Mitsubishi installed a 6-meter OLED 'sphere' in Tokyo's Science Museum, uses smaller Diamond Vision panels

Update: Here's a nice video showing the Geo-Cosmos OLED globe in action

Mitsubishi Electric installed a new six-meter OLED 'globe' (called "Geo-Cosmos") at the National Museum of Emerging Science and Innovation in Tokyo, Japan. This is the world's first large-scale spherical OLED display and it will be unveiled on June 11. The globe will replace the existing LED globe and will show scenes of clouds and visions of the earth taken from a meteorological satellite.

The OLED Geo Globe

This is a Diamond Vision OLED - which means that it's made out of small PMOLED modules. In fact it uses 10,362 panels (!) - each 96x96mm in size - total resolution is more than 10 million pixels. Each module has 32x32 resolution - and it's made out of 4 smaller sub-modules (see below). Anyway it's news to us that Mitsubishi developed these smaller modules - previous modules were 384x384mm in size and 128x128 in resolution. Obviously this is useful to make curved or spherical displays.

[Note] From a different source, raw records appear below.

Simulation summary

Formula & System & Method & Remark & Smallest of the three pseudocubic lattice parameters [Å] & Intermediate-length cell edge in the pseudocubic setting [Å] & Longest pseudocubic axis [Å] \\
\hline
tetragonal (P42/nmc) Hf0.5Zr0.5O2 with Mg on 3.12% of the cation sites and compensating vacancies on 1.56% of the O sites & clamped to the polar phase's (111) plane at +3% biaxial strain, in its own lowest orientation, one quasi-random Zr16Hf15MgO63 cell & DFT (PBEsol) & not checked against measurements; the tetragonal cell is distorted, and is tetragonal only on average & 5.096 & 5.113 & 5.225 \\
tetragonal (P42/nmc) HfO2 with Ce on 6.25% of the cation sites & clamped to the polar phase's (001) plane at 0% biaxial strain, in its own lowest orientation, one quasi-random Hf30Ce2O64 cell & r2SCAN+rVV10 & not checked against measurements & 5.046 & 5.071 & 5.252 \\
m-phase ZrO$_2$ (P21/c) containing lanthanum at 6.25% and tantalum at 6.25% of all cations & lattice-matched to the polar phase's (001) plane under 0% biaxial strain, own minimum-energy orientation, cation disorder from a single Zr$_{28}$La$_2$Ta$_2$O$_{64}$ SQS & DFT (LDA) & not checked against measurements & 5.052 & 5.230 & 5.247 \\
polar orthorhombic (Pca21) Hf0.5Zr0.5O2 with Sc on 6.25% of the cation sites and compensating vacancies on 1.56% of the O sites & clamped to the polar phase's (001) plane at -3% biaxial strain, in its own lowest orientation, one quasi-random Hf15Zr15Sc2O63 cell & DFT (LDA) & not checked against measurements & 4.846 & 5.031 & 5.252 \\
monoclinic (P21/c) HfO2 with Ce on 9.38% of the cation sites & stress-free, one quasi-random Hf29Ce3O64 cell & DFT (r2SCAN) & - & 5.165 & 5.206 & 5.346 \\
t-phase (P42/nmc) Hf$_{0.5}$Zr$_{0.5}$O$_2$ with La and Ce dopants on 6.25% and 3.12% of the cation sites and compensating vacancies on 1.56% of the O sublattice & cell and ions relaxed to zero stress, single Zr$_{15}$Hf$_{14}$La$_2$CeO$_{63}$ SQS cell & DFT (r2SCAN) & not checked against measurements & 5.129 & 5.142 & 5.217 \\
tetragonal (P42/nmc) ZrO$_2$ co-doped with 3.12 at.% La and 3.12 at.% Ta (cation basis) & cell and ions relaxed to zero stress, single Zr$_{30}$LaTaO$_{64}$ SQS cell & DFT (r2SCAN) & not checked against measurements & 5.106 & 5.111 & 5.257 \\
monoclinic (P21/c) Hf0.5Zr0.5O2 with Sr on 6.25% of the cation sites and compensating vacancies on 3.12% of the O sites & clamped to the polar phase's (111) plane at 0% biaxial strain, in its own lowest orientation, one quasi-random Hf15Zr15Sr2O62 cell & DFT (PBEsol) & not checked against measurements; the monoclinic phase is strongly distorted & 5.107 & 5.176 & 5.414 \\
Hf$_{0.5}$Zr$_{0.5}$O$_2$ (polar orthorhombic Pca2₁) doped with Y on 6.25% of the cation sublattice and charge-balanced by vacancies on 1.56% of O sites & lattice-matched to the polar phase's (111) plane under +3% biaxial strain, own minimum-energy orientation, cation disorder from a single Hf$_{15}$Zr$_{15}$Y$_2$O$_{63}$ SQS & DFT (r2SCAN) & not checked against measurements & 5.139 & 5.148 & 5.341 \\
Y-doped antipolar orthorhombic Pbca ZrO$_2$ with 6.25% Y on the cation sites and 1.56% charge-compensating O vacancies on the O sites & cell and ions relaxed to zero stress, single Zr$_{30}$Y$_2$O$_{63}$ SQS cell & DFT (PBEsol) & - & 5.039 & 5.100 & 5.258 \\
m-phase Hf$_{0.5}$Zr$_{0.5}$O$_2$ (P21/c) containing gadolinium at 12.5% and tantalum at 12.5% of all cations & cell and ions relaxed to zero stress, single Hf$_{12}$Zr$_{12}$Gd$_4$Ta$_4$O$_{64}$ SQS cell & DFT (r2SCAN) & not checked against measurements & 5.155 & 5.239 & 5.327 \\
P42/nmc tetragonal Hf$_{0.5}$Zr$_{0.5}$O$_2$, Ca on 3.12% of cation sites, compensating O vacancies on 1.56% of O sites & lattice-matched to the polar phase's (111) plane under +1% biaxial strain, own minimum-energy orientation, cation disorder from a single Zr$_{16}$Hf$_{15}$CaO$_{63}$ SQS & r2SCAN+rVV10 & not checked against measurements & 5.084 & 5.084 & 5.205 \\
non-polar orthorhombic (Pbcn) HfO2 with Sn on 25% of the cation sites & stress-free, one quasi-random Hf24Sn8O64 cell & DFT (r2SCAN) & not checked against measurements & 4.879 & 5.218 & 5.732 \\
P42/nmc tetragonal ZrO$_2$, Co on 3.12% of cation sites, compensating O vacancies on 1.56% of O sites & cell and ions relaxed to zero stress, single Zr$_{31}$CoO$_{63}$ SQS cell & DFT (LDA) & not checked against measurements & 5.030 & 5.030 & 5.098 \\
P42/nmc tetragonal ZrO$_2$, Ni on 6.25% of cation sites, compensating O vacancies on 3.12% of O sites & cell and ions relaxed to zero stress, single Zr$_{30}$Ni$_2$O$_{62}$ SQS cell & DFT (LDA) & not checked against measurements & 5.019 & 5.024 & 5.080 \\
t-Hf$_{0.5}$Zr$_{0.5}$O$_2$ (space group P42/nmc) with 6.25% W on the cation sublattice and 3.12% compensating cation vacancies per cation site & cell and ions relaxed to zero stress, single Zr$_{15}$Hf$_{14}$W$_2$O$_{64}$ SQS cell & DFT (LDA) & not checked against measurements; the tetragonal cell is distorted, and is tetragonal only on average & 5.023 & 5.032 & 5.144 \\
La-doped antipolar orthorhombic Pbca Hf$_{0.5}$Zr$_{0.5}$O$_2$ with 6.25% La on the cation sites and 1.56% charge-compensating O vacancies on the O sites & lattice-matched to the polar phase's (001) plane under +2% biaxial strain, own minimum-energy orientation, cation disorder from a single Hf$_{15}$Zr$_{15}$La$_2$O$_{63}$ SQS & DFT (PBEsol) & not checked against measurements & 4.961 & 5.161 & 5.377 \\
monoclinic (P21/c) ZrO2 with Sm on 18.8% of the cation sites and compensating vacancies on 4.69% of the O sites & stress-free, one quasi-random Zr26Sm6O61 cell & DFT (LDA) & not checked against measurements & 5.180 & 5.202 & 5.301 \\
antipolar orthorhombic (Pbca) Hf0.5Zr0.5O2 with Ge on 6.25% of the cation sites & clamped to the polar phase's (001) plane at +2% biaxial strain, in its own lowest orientation, one quasi-random Hf15Zr15Ge2O64 cell & DFT (r2SCAN) & not checked against measurements & 4.928 & 5.129 & 5.408 \\
m-phase HfO$_2$ (P21/c) containing lanthanum at 6.25% and niobium at 6.25% of all cations & lattice-matched to the polar phase's (001) plane under 0% biaxial strain, own minimum-energy orientation, cation disorder from a single Hf$_{28}$La$_2$Nb$_2$O$_{64}$ SQS & DFT (PBEsol) & not checked against measurements & 5.056 & 5.252 & 5.284 \\
P42/nmc tetragonal Hf$_{0.5}$Zr$_{0.5}$O$_2$, Ca on 6.25% of cation sites, compensating O vacancies on 3.12% of O sites & lattice-matched to the polar phase's (001) plane under +2% biaxial strain, own minimum-energy orientation, cation disorder from a single Hf$_{15}$Zr$_{15}$Ca$_2$O$_{62}$ SQS & DFT (PBEsol) & not checked against measurements; the tetragonal cell is distorted, and is tetragonal only on average & 5.033 & 5.140 & 5.354 \\
Pca2₁ HfO$_2$ & ε$_{xx}$ = ε$_{yy}$ = +1% referred to the polar phase's (001) plane, this phase's own lowest-energy orientation & DFT (r2SCAN) & not checked against measurements & 5.006 & 5.080 & 5.299 \\
ZrO$_2$ + 3.12 at.% Gd + 3.12 at.% Ta (cation basis), orthorhombic Pbca, antipolar & cell and ions relaxed to zero stress, single Zr$_{30}$GdTaO$_{64}$ SQS cell & DFT (PBEsol) & not checked against measurements & 5.028 & 5.078 & 5.252 \\
Al-doped antipolar orthorhombic Pbca Hf$_{0.5}$Zr$_{0.5}$O$_2$ with 6.25% Al on the cation sites and 1.56% charge-compensating O vacancies on the O sites & lattice-matched to the polar phase's (111) plane under +3% biaxial strain, own minimum-energy orientation, cation disorder from a single Hf$_{15}$Zr$_{15}$Al$_2$O$_{63}$ SQS & r2SCAN+rVV10 & not checked against measurements & 5.068 & 5.113 & 5.272 \\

This is Mitsubishi's second Diamond Vision OLED installation, the first one was installed at Merck's research center and was a 'measly' 3.84m by 2.3m with a 1280x768 resolution (60 modules at 128x128). Merck's display weights 480Kg, it'll be interested to kow how much this huge new OLED globe weights. In any case, this is surely the biggest OLED display in the world, in terms of size and resolution.